Wednesday, March 20, 2013

ice cream's on me

they are prepping the kids for some big, state test this week at school.  this means that we are all being prepped.  not only am i being prepped on what kind of breakfast they need that morning, and what kind of brain sharpening snacks they need to bring on testing days, and how much sleep they need to get, and what kinds of clothing are most comfortable...but i've also become a writing tutor.

the packet comes home in the back pack...half done...and i am to sign it, assuring them that i have watched him or helped him finish it and that it is...indeed...up to snuff.

in this case...there was a lot of helping.

we went over the instructions.  i made certain that he understood the assignment.  and then i reminded him that "he didn't have to be scared of writing...and that all writing was...was telling a story on paper."  however, all the talk about paragraph indention, correct tense, and spelling counting and correct grammar usage had the boy in a word induced stupor.

when i thought that he was ready...i left him to work.  he wrote a short essay on the given subject "a goal for your life."


a 10 year old boy writing an essay about a life goal.

his biggest goal tonight was getting desert after dinner.


he decided to write about becoming a famous piano player.

(i say...go for it, kid.)

when he was done, he brought it to me and said, "how's this?  did i do good?"

as i read it, he resumed play elsewhere in the house...that "lofty famous piano player goal" the farthest thing from his mind.

after i read it...i put my head in my hands.

i may be a writer...but i'm not a teacher.  i don't have the first clue how to teach a fourth grader how to write an essay.  we went back to the drawing board and i did the only thing i knew to do.  i flipped the paper over and told him to tell me the story while i wrote what he said.  i explained where he naturally started a new paragraph in his story...and showed him how to do that on the paper.  i told him how to conclude an essay with a sentence that wraps it all together.

he didn't look so dejected after we did it that way. was no secret that i wouldn't be there when test day came.

there's a lot of pressure put on these kids with this test.  and i don't think it's fair.  fair may not be the right word here. i mean...there is that whole, starving children thing, that when speaking of what's fair and not fair always enters my mind.  but you know what i mean.

and to the educational system that say they don't make the test seem like a big deal to the kids...

here's a tip...

when you order t-shirts for the whole school faculty to wear on the test days...

it's kinda sending the message that it's a big deal.

my kid's not stupid.

and he doesn't need that kind of pressure.

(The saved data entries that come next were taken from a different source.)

Computed values

1. Ca1 Nb1 Pd6 (P4/mmm, tetragonal), neutral calcium vacancy (V_Ca), cell size N_atoms = 32: DFT-HSE06 (remark: doubtful) density of states within about 0.4 eV of the Fermi level 0.305 states/eV per atom
2. Bi3 Sb1 Te2 (C2/c, monoclinic), (010) facet, 7.0 Å thick film: DFT-PBEsol density of states within about 0.2 eV of the Fermi level 0.485 states/eV per atom
3. LiAlSi2O6 (C222), neutral Al interstitial, 40-atom cell: DFT-PBEsol net spin moment of the cell 1 μB, largest spin moment on one atom 0.055 μB
4. Ga3 La2 Rh4 Zn1 (P-4m2, tetragonal), substitutional aluminum on the zinc site (Al_Zn), 1/4 substitution: r²SCAN+rVV10 substitution energy -0.72 eV
5. Ca2 Ni2 Zn1 (Immm, orthorhombic): DFT-PBEsol lowest optical phonon at the zone centre (negative if imaginary) 122.7 cm⁻¹
6. barium magnesium fluoride (Cmc21, orthorhombic), substitutional zinc on the magnesium site (Zn_Mg), 1/4 substitution: PET-OMat-S (machine-learned potential) substitution energy 3.61 eV
7. F6 Mg1 Mo1 (C2/m, monoclinic), sheet, thickness of 2 layers: vdW-DF-C09 cleavage energy 0.41 J/m²
8. In2 La6 Sb1, (10-10) film, slab thickness of about 8 Å, indexed in the ordered cell, In atoms nearest the surface replaced with Ga: DFT-PBEsol mean distance to the nearest neighbour 3.098 Å, height between the outermost atoms 5.452 Å, distance from a replaced site to the nearest atom of the rest of the film 2.977 Å
9. Ag1 Ga1 P2 S2 Se4 (C2, monoclinic): r²SCAN+D3(BJ) median energy of the optical transitions 5.049 eV, energy of mixing from AgGaP2S6 and AgGaP2Se6 in the C2 structure 2.806 meV/atom
10. Ca2 Pd9 Zr1 (P4/mmm, tetragonal), substitutional platinum on the palladium site (Pt_Pd) (site 3 of 4), 1/18 substitution: DFT-HSE06 density of states within about 0.4 eV of the Fermi level 0.346 states/eV per atom
11. Ag1 S2 Ta1 (P63/mmc, hexagonal), neutral tantalum vacancy (V_Ta), cell size N_atoms = 32: r²SCAN+rVV10 (remark: doubtful: the moment doesn't fit the electron count, so bands are partly filled on this k-mesh) net spin moment of the cell 0.584 μB, largest spin moment on one atom 0.052 μB
12. N2 Te1 U2 (I4/mmm, tetragonal), (101) facet, 7.3 Å thick film: DFT-HSE06 (remark: doubtful) electron affinity 1.79 eV
13. ordered Zn1.5Cd0.5GePbAs4 (C2, monoclinic): DFT-HSE06 (remark: doubtful: it includes the strain energy of another functional's geometry) energy of mixing from Zn2GePbAs4 and Cd2GePbAs4 in the I-42m structure 3.949 meV/atom
14. Ag2 Pt7 (P-31m, trigonal): rev-vdW-DF2 calculated band gap 0.00 eV
15. In1 Ni1 O3 (R3c, rhombohedral), (11-20) facet, 7.8 Å thick film: DFT-r2SCAN electron affinity 6.15 eV
16. C1 N4 Nb3 Ti2 (P-6m2, hexagonal), neutral carbon vacancy (V_C), 40-atom supercell, referenced to the pure elements: rev-vdW-DF2 (remark: doubtful: it includes the strain energy of another functional's geometry) formation energy 0.76 eV
17. Ca1 Mg4 Pd2 (P42/mnm, tetragonal), substitutional aluminum on the magnesium site (Al_Mg), 1/16 substitution: optB88-vdW density of states within about 0.4 eV of the Fermi level 0.409 states/eV per atom
18. Al2 Nb1 Ru1 (P4/mmm, tetragonal), substitutional cadmium on the aluminum site (Cd_Al), Cd doping level: 5%: DFT-HSE06 density of states within about 0.4 eV of the Fermi level 0.411 states/eV per atom
19. Ba2ZnAs2 (C2/c), Au substituting for Zn, 1 in 6: DFT-PBEsol substitution energy 0.78 eV
20. Ag1 Cd2 S4 Tl1 (I-42m, tetragonal), substitutional tellurium on the sulfur site (Te_S), 1/16 substitution: DFT-PBEsol substitution energy 0.56 eV
21. As2 Cu1 Mg2 O8 (P-1, triclinic), neutral oxygen vacancy (V_O) (site 1 of 4), cell size N_atoms = 26: DFT-HSE06 (remark: doubtful) calculated widest gap near the Fermi level 3.104 eV
22. Co3 Ni2 Pt4 (C2/m, monoclinic): MACE-MPA-0 (machine-learned potential) formation energy -0.09 eV per atom
23. Al1 As3 Cd3 Ga2 Se3 (Cm, monoclinic): DFT-r2SCAN volume 25.5 Å³ per atom
24. Cu1 Ga2 Ru1 (P4/mmm, tetragonal), (110) facet, 8.8 Å thick film: WC density of states within about 0.2 eV of the Fermi level 0.491 states/eV per atom
25. CuZnHgBSe4 (C2): DFT (LDA) (remark: doubtful: it includes the strain energy of another functional's geometry) energy of mixing from CuHg2BSe4 and CuZn2BSe4 in the I-4 structure -11.69 meV/atom
26. Co4 Ru1 Zr5 (P4/mmm, tetragonal), (110) facet, 4.5 Å thick film: DFT-HSE06 (remark: doubtful: it includes the strain energy of another functional's geometry) surface energy 2.13 J/m²
27. W4Cr5 (I4/mmm), (100) surface, 8.9 Å film: DFT-PBEsol work function 4.21 eV
28. Rh1 Ru1 Ti1 Zn1, (110) film, roughly 8 angstroms thick: optB86b-vdW work function 4.72 eV
29. Mo2 Ta1 W1 (Immm, orthorhombic), (010) facet, 4.5 Å thick film: DFT-PBEsol surface energy 3.13 J/m²
30. ordered Cs0.5RbKLi0.5Bi (R-3m, rhombohedral): DFT-PBEsol bulk modulus 12 GPa
31. As2 Ba1 Ca1 Cd1 (Cmc21, orthorhombic): DFT-PBEsol calculated smallest direct gap 0.748 eV
32. Sr2LaTaO6 (P21/c), neutral Ta-on-La antisite, 40-atom cell: DFT-r2SCAN (remark: doubtful: the moment doesn't fit the electron count, so bands are partly filled on this k-mesh) net spin moment of the cell 0.889 μB, largest spin moment on one atom 0.365 μB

let him eat his lucky charms.  and wear whatever he puts if it's any other morning.  and go to bed the night before like it's any other night...thinking of the frog he caught in the backyard that evening and the pop sickle stain on his pajamas. and whether or not he will get that new coon hat that he's been wanting. and let him come to school...where you can pass out that test like it's any other test.  teach him the stuff that is gonna be on that test.  send it home and we will work on it we did tonight.  but don't make it something it's not.

don't make it what makes him deemed SMART, or SUCCESSFUL, or WORTHY.

and for the love of GOD...don't broadcast all the kids who get COMMENDED PERFORMANCES in the class in front of everyone while the kids who didn't sit there...looking down...fighting off the embarrassment like you did a few years back. not cool. all.

please...don't send him the message, at 10 years old, that if he does poorly on this test...

...he's not GOOD ENOUGH.

my standardized test scores told me that ALL MY LIFE.

it has taken me a master's degree, becoming a writer, a rocking IQ test score, and a good 20 years to realize that those test scores didn't determine my intelligence worth.  and a lot of times...that all get's confused with your entire worth as a person.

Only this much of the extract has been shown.